New age jokes now cease. Exec chef Dreux Ellis’s menu is breakfast, lunch and dinner. Breakfast has items like those pancakes, sprouted oatmeal  (with berries and cashew crème fraiche), tempeh scramble, gluten-free French toast, crepes, and assorted baked goods (a gluten-free cinnamon roll made with flax eggs). Plus Stumptown coffee, almond-milk lattes, smoothies, etc. Lunch starts their all-day menu, which has bruschetta (with basil-hemp seed pesto), coconut ceviche tostada (with cashew queso fresco), plus sandwiches, wraps, and entrees (noodle dishes, pasta, bowls, etc.). Finally, dinner is the all-day menu plus special dinner-only entrees like cold ramen noodle salad (gluten-free noodles, housemade kimchee, creamy almond-tamari dressing), ancient grain pizza (einkorn and kamut flatbread) and asparagus risotto (with brazil-nut parmesan).

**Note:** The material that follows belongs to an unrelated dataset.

DFT results

According to r2SCAN, NiGe (P4/nmm) has an imaginary part of the interband dielectric function at 3 eV of 17 and an imaginary part of the interband dielectric function at 5 eV of 13. According to r2SCAN, AlZn3Pt4Y2 (P-4m2) has an imaginary part of the interband dielectric function at 0.5 eV of 69, an imaginary part of the interband dielectric function at 0.75 eV of 60, an imaginary part of the interband dielectric function at 1 eV of 36, an imaginary part of the interband dielectric function at 1.25 eV of 26, an imaginary part of the interband dielectric function at 1.5 eV of 18 and an imaginary part of the interband dielectric function at 2 eV of 13. At the r2SCAN level, AuPt2Ca6 (Immm) shows an imaginary part of the interband dielectric function at 3 eV of 2.8 and an imaginary part of the interband dielectric function at 5 eV of 4.1. According to r2SCAN, Sr3Au3Ga8 (C2/m) has an imaginary part of the interband dielectric function at 0.5 eV of 94, an imaginary part of the interband dielectric function at 0.75 eV of 69, an imaginary part of the interband dielectric function at 1 eV of 49, an imaginary part of the interband dielectric function at 1.25 eV of 41, an imaginary part of the interband dielectric function at 1.5 eV of 33 and an imaginary part of the interband dielectric function at 2 eV of 21. According to r2SCAN, ScPd4Ag3 (I4/mmm) has an imaginary part of the interband dielectric function at 3 eV of 16 and an imaginary part of the interband dielectric function at 5 eV of 5.2. At the r2SCAN level, VNi9Sn2 (P4/mmm) shows an imaginary part of the interband dielectric function at 0.5 eV of 54, an imaginary part of the interband dielectric function at 0.75 eV of 70, an imaginary part of the interband dielectric function at 1 eV of 70, an imaginary part of the interband dielectric function at 1.25 eV of 67, an imaginary part of the interband dielectric function at 1.5 eV of 49 and an imaginary part of the interband dielectric function at 2 eV of 27. According to r2SCAN+rVV10, SrIrGe (P4/nmm) has an imaginary part of the interband dielectric function at 3 eV of 7.3 and an imaginary part of the interband dielectric function at 5 eV of 5.0. According to r2SCAN, Cr7Se8 (C2/m) has an imaginary part of the interband dielectric function at 3 eV of 3.5 and an imaginary part of the interband dielectric function at 5 eV of 8.3.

There will be desserts. There will be a juice cleanse program. And organic beers and wines to pair with meals.

San Diego’s dining scene is perfectly primed for Gratitude’s brand of nom-nom-namaste (apologies). If execution is right, this should be an insanely successful venture for all hippies involved. And I still maintain: The first restaurant to take over a drive-thru and serve healthy gourmet items will become bazillionaires.

As for design, well we’ve got the first known photos in the universe below. It was designed by Café Gratitude CEO Lisa Bonbright and designer Wendy Haworth. The idea? Keep it as calm, clean and relaxing as possible, with art flourishes (handmade tiles by Fireclay, custom-colored cement tile from Clé, and a large custom macramé by Free Creatures). Please enjoy the First Look.

Café Gratitude opens the morning of Wednesday, July 29.